Just think how much more appealing a game of poker is with a luxurious green felt table
and weighted poker chips.
Well, Quarriers maybe isn't quite there yet, but I can't deny that when you're sat next
to more than 100 lovely, beautiful custom dice, there's a kind of a magnetic pulse of
them.
You gave it to me, it's mine.
A game of quarriers goes like this.
A random assortment of its gem-like dice are laid out and up for grabs in this sort of
central market.
On their turn, players draw six dice from their velveteen pouch and roll them.
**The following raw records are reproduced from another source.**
Computed properties of Ta2Zr2CN (P3m1)

This crystal was derived from Ta2Nb2CN (P3m1; itself made from Ta2N by substitution) by replacing Nb by Zr.

How was it computed?
Structure relaxed by r2SCAN in a DFT program. Relaxed separately: PBEsol.

Computing times, on virtual CPUs of a shared AMD EPYC server
Method | k-points | One run
r2SCAN | 13×13×4 | 46 s on 1 CPU
PBEsol | 13×13×4 | 35 s on 1 CPU
r2SCAN+SOC | 13×13×4 | 2 min on 1 CPU
HSE06 | 11×11×3 | 49 s on 4 CPUs
One run is the wall time to compute the 6-atom cell from scratch, at fixed geometry with those k-points, plus any analysis of its bands, orbitals and charges, which differs between methods.

The formation energy's elemental references include diamond-cubic C. The plasma energy is the unscreened one, from the bands' slopes on the Fermi surface, which was sampled on a fine grid of its own, and not on the k-mesh. It is not the plasmon's energy, which is shifted by transitions between bands. Among metals that have been measured, Drude fits to optical data mostly come within 10% of such values for simple and noble metals. They are up to about 40% lower for transition metals and their compounds, and lower still for strongly correlated ones. The mean over directions is a root mean square. Spin-orbit coupling can matter with Ta: in tests on metals with 5d elements, it lowered the plasma energy by 5% typically and 17% at most. The resistivity is only the part that phonons cause in a perfect, ordered crystal, by the Boltzmann equation with harmonic phonons and no thermal expansion. In tests, half of 74 compounds measured 1.1 to 2 times r2SCAN's value, or 1.2 to 2.1 times PBEsol's, in part from their defects. A quarter measured more, carbides often several times as much, and a few about a third less than was computed. Spin-orbit coupling is left out, and can matter with Ta: in tests with Ta, W, Re, Ir and Pt, leaving it out put the resistivity 4 to 36% low. The mean over directions is the inverse of the mean conductivity, and is near a polycrystal's value.

Where are the atoms?
Trigonal, P3m1 (No. 156), with a = 3.180 Å, c = 10.266 Å
C 1a (0, 0, 0.5181)
N 1a (0, 0, 0.9829)
Zr 1c (2/3, 1/3, 0.3814), 1b (1/3, 2/3, 0.1156)
Ta 1c (2/3, 1/3, 0.8685), 1b (1/3, 2/3, 0.6336)

What does the calculation predict?
Formation energy (eV/atom): r2SCAN gives −0.930, PBEsol gives −0.896
Volume per atom (Å³): r2SCAN gives 14.99, PBEsol gives 14.68
Resistivity from phonons at 300 K (mean over directions), in μΩ cm: PBEsol gives 70.8
Drude plasma energy (mean over directions), in eV: r2SCAN gives 2.90, PBEsol gives 2.85

It has no band gap in r2SCAN, and the states at the Fermi level are mainly Zr d and Ta d. It has none in HSE06 either.

What is known of its stability?
At 0 K, PBEsol finds no imaginary vibration in a supercell of 300 atoms.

Crystal record: TaSbS8 (P422)

This crystal was derived from TaNbTe8 (P422; itself made from TaTe4 by substitution) by replacing Te by S, then replacing Nb by Sb.

How was it computed?
The geometry is from PBE (VASP, 500 eV cutoff) under symmetry constraints. Single-point runs followed with MS2 (GPAW) and PBEsol (GPAW). Values from the machine-learned potential PET-OMat-S follow a separate relaxation.

Computing times, on virtual CPUs of a shared server
Method | k-points | One run
PBE (VASP) | 6×6×5 | not given
PBEsol (GPAW) | 6×6×5 | 2.3 min on 2 CPUs
MS2 (GPAW) | 6×6×5 | 3.7 min on 4 CPUs
HSE06 (VASP) | 3×3×3 | not given
PET-OMat-S | n/a | under 1 s on 1 CPU
One run is the wall time to compute the 10-atom cell from scratch, at fixed geometry with those k-points, plus any analysis of its bands, orbitals and charges, which differs between methods.

The density of states is a broadened average over interpolated bands, and can be 20% or more from the value at the Fermi level itself. The formation energy's elemental references include the S8 molecule.

Where are the atoms?
{"space_group": "P422 (No. 89)", "abc_angstrom": [5.609, 5.609, 7.052], "angles": [90, 90, 90], "sites": [["Sb", "1b", 0, 0, 0.5], ["S", "8p", 0.1148, 0.3491, 0.2195], ["Ta", "1a", 0, 0, 0]]}

What does the calculation predict?
Band gap (eV): PBE gives 0.07, MS2 gives 0.39, PBEsol gives 0.00
Formation energy (eV/atom): PBE gives −0.224, PET-OMat-S gives −0.234
Volume per atom (Å³): PBE gives 22.18, PET-OMat-S gives 21.70
Bulk modulus (GPa): PET-OMat-S gives 46
Density of states at E_F (states/eV per atom): PBEsol gives 0.05

What is known of its stability?
At 0 K, PET-OMat-S finds no imaginary vibration in a supercell of 80 atoms.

Crystal record: K2Sb2Co2O7 (C2/m)

The starting structure is that of K2Sb2Al2O7 (P-3m1), with Al replaced by Co.

Method
VASP relaxed the atoms and the lattice in PBE+U, with PBE PAW potentials (O, K_sv, Co, Sb), a 520 eV cutoff, Gaussian smearing of 0.05 eV, U = 3.32 eV on Co d and 4×3×2 k-points along the computed cell's own vectors. r2SCAN was run once at that geometry, with no U, from the same starting spins. The spins are collinear and spin–orbit coupling is left out, so no moment has an orbital part. An atom's moment is the part within a sphere round it, so the atoms' moments needn't add up to the cell's. In a test, such moments on V to Ni lay typically 0.2 to 0.4 μB from measured ordered moments. In a test, a search of spin orders like the one below ended with antiparallel spins for three in four known antiferromagnets, and with parallel ones for seven in eight ferromagnets.

Computing times, on virtual CPUs of a shared server
Method | k-points | Work | Runs | Total CPU time
PBE+U (VASP) | 4×3×2 | 1 cell of 26 atoms, relaxed | 23 | 19 h
r2SCAN (VASP) | 4×3×2 | 1 cell of 26 atoms, fixed geometry | 1 | 87 min
A total includes any relaxation, mostly from another method's geometry, and further runs for band edges, spin states, other properties or references, whose cells and meshes can differ.

The PBE+U formation energy is against the pure elements, each relaxed by the same method but with no U on Co. It includes the fitted corrections of Wang et al. (2021) that the Materials Project uses: −0.687 eV for each O and −1.638 eV for each Co. In a test on known compounds, such values lay typically 0.05 eV per atom from measured enthalpies, and over 0.18 in one case of ten. It doesn't show whether the crystal is stable against other compounds.

Structure
The crystal is monoclinic (C2/m). Its 26-atom cell in extended XYZ format, in Å:
26
Lattice="-5.9339 0 0 0 0.2671 -8.3333 0 -10.0431 0.3289" pbc="T T T"
O -2.967 -6.642 -5.653
O 0 -8.156 -2.187
O -1.426 -5.717 -2.257
O -4.393 -9.08 -5.583
O 0 0 0
O -1.541 -9.08 -5.583
O -4.508 -5.717 -2.257
O 0 -1.62 -5.818
O -2.967 -3.134 -2.351
O -4.393 -0.696 -2.421
O -1.426 -4.059 -5.747
O -2.967 -5.022 0.164
O -4.508 -4.059 -5.747
O -1.541 -0.696 -2.421
K 0 -6.605 -4.727
K -2.967 -8.192 -3.113
K -2.967 -1.583 -4.891
K 0 -3.171 -3.278
Co 0 0.075 -6.556
Co 0 -9.851 -1.449
Co -2.967 -4.946 -6.391
Co -2.967 -4.83 -1.613
Sb 0 -6.472 -1.128
Sb -2.967 -8.326 -6.712
Sb -2.967 -1.45 -1.292
Sb 0 -3.304 -6.876

Spin moments in μB, in the same order of atoms:
PBE+U: −0.15 −0.15 0.13 0.13 0.00 0.13 0.13 0.15 0.15 −0.13 −0.13 0.00 −0.13 −0.13 0.00 0.00 0.00 0.00 2.94 −2.94 −2.94 2.94 0.01 0.01 −0.01 −0.01
r2SCAN: 0.17 0.17 −0.14 −0.14 0.00 −0.14 −0.14 −0.17 −0.17 0.14 0.14 0.00 0.14 0.14 0.00 0.00 0.00 0.00 −2.88 2.87 2.87 −2.88 −0.01 −0.01 0.01 0.01

Results
Net spin moment of the 26-atom cell: PBE+U gives 0.00 μB, r2SCAN gives 0.01 μB
Formation energy: PBE+U gives −1.662 eV/atom
Volume: PBE+U gives 19.08 Å³ per atom

In PBE+U the state given has antiparallel spins that cancel, and a gap at the computed k-points. Its spins started with sizes of 0.6 μB on Co. The cell was doubled to hold this order. The crystal was first relaxed from a start with parallel spins, and two other patterns of signs were then tried at that geometry. The lower lay 153 meV per atom of Co below the first state, so it was relaxed in its turn and is the one given. The first had parallel spins, with a net moment of 16.00 μB for this cell. An order that wasn't tried may lie lower. The relaxation kept the symmetry of the atoms and their starting spins. Any distortions of under 0.02 Å were then averaged out. The crystal started in the space group P-3m1 and ended in C2/m. That change may belong to this one state at 0 K, and need not be seen in a sample.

Computed properties of Ga4Te3Se (Pm)

This crystal was built from GaSe (R3m) by replacing 75% of the Se by Te in an ordered pattern.

Method
rVV10: plane-wave DFT (our DFT code), gave the structure
HSE06+D3(BJ): hybrid DFT (VASP), at the rVV10 geometry
HISS+SOC: hybrid DFT (our DFT code), at the rVV10 geometry

Computing times, on virtual CPUs of a shared AMD EPYC server
Method | k-points | One run
rVV10 (our DFT code) | 7×4×4 | 1.7 min on 1 CPU
r2SCAN+D3(BJ) (GPAW) | 7×4×4 | not given
MS-B86bl (VASP) | 7×4×4 | not given
HISS+SOC (our DFT code) | 4×3×2 | 4.5 min on 4 CPUs
HSE06+D3(BJ) (VASP) | 4×3×2 | not given
G0W0@PBEsol (VASP) | 5×3×2 | not given
evGW0@r2SCAN (VASP) | 4×2×2 | not given
One run is the wall time to compute the 8-atom cell from scratch, at fixed geometry with those k-points, plus any analysis of its bands, orbitals and charges, which differs between methods.

HISS is a doubly range-separated hybrid on PBE, with exact exchange only at middle range. The geometry comes from the rVV10 functional, which tends to make lattice constants too large, by up to about 3%. A review of the runs doubts the band gap from G0W0@PBEsol (VASP), as a single step from semilocal orbitals may not be sound here.

Structure
{"space_group": "Pm (No. 6)", "abc_angstrom": [7.085, 4.1, 8.641], "angles": [90, 105.73, 90], "sites": [["Ga", "1a", 0.0003, 0, 0.9924], ["Ga", "1b", 0.4955, 0.5, 0.996], ["Ga", "1b", 0.5882, 0.5, 0.2942], ["Ga", "1a", 0.1066, 0, 0.2901], ["Te", "1b", 0.7779, 0.5, 0.8397], ["Te", "1a", 0.2819, 0, 0.8356], ["Se", "1a", 0.4735, 0, 0.4261], ["Te", "1b", 0.9825, 0.5, 0.445]]}

Stability
At 0 K, rVV10 finds no imaginary vibration at the zone centre. Its rVV10 energy of mixing from GaSe and GaTe in the R3m structure is +13 meV/atom.

Properties
Property | Method and value
Band gap (eV) | rVV10 gives 0.11, HSE06+D3(BJ) gives 0.78, HISS+SOC gives 0.88
Formation energy (eV/atom) | rVV10 gives −0.375
Volume per atom (Å³) | rVV10 gives 30.20
Bulk modulus (GPa) | rVV10 gives 27
Shear modulus (GPa) | rVV10 gives 15

The machine-learned potential PET-OMAD-S+D3(BJ) disagrees on the volume per atom, giving 26.67 Å³.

Eventually, the faces you roll might represent monsters or spells, but since everyone starts
the game with a bag of crap, to begin with, you'll mostly just be rolling a lot of quiddity,
the supernatural currency of the game.
Quiddity's great, because the last thing you get to do on your turn is spend any quiddity
rolls to pick up more spells on monsters or other dice that you'll pop into the mouth
of your bag.
In the early game of quarriers, the focus is quiddity, in building an economy that'll
let you grab dice at the table.
In the late game, what you really want are a ton of monsters.
You want your bag to be a fearsome monster spewing abyss, because it's only in keeping
monsters alive that you'll win glory points that'll ultimately win you the game.
Ah, it's almost like being back at school, you know, collecting marbles in the playground.
If you went to school in the 1930s.
Oh, Paul, where did you get those splendid marbles?
I'll give your tuppence for them.
What's thrilling about this game is the fact that every time you squirrel away another dice
in your bag, another wonderful little gem, you never know when that's going to turn
up again, and even when you do, you never know what face you're going to roll on that
dice.
And you'll notice, we're talking quite a bit more about the components than the rules.
Well, it is a dice game, and there is the element of luck, maybe more luck than skill,
but it's okay because you're choosing the dice that you want to buy, and if you want
an aggressive bag of dice or a defensive bag of dice, if you want to buy the big monsters
or the re-roll spells, that's up to you.
You still have that tangible sense of control and your own destiny.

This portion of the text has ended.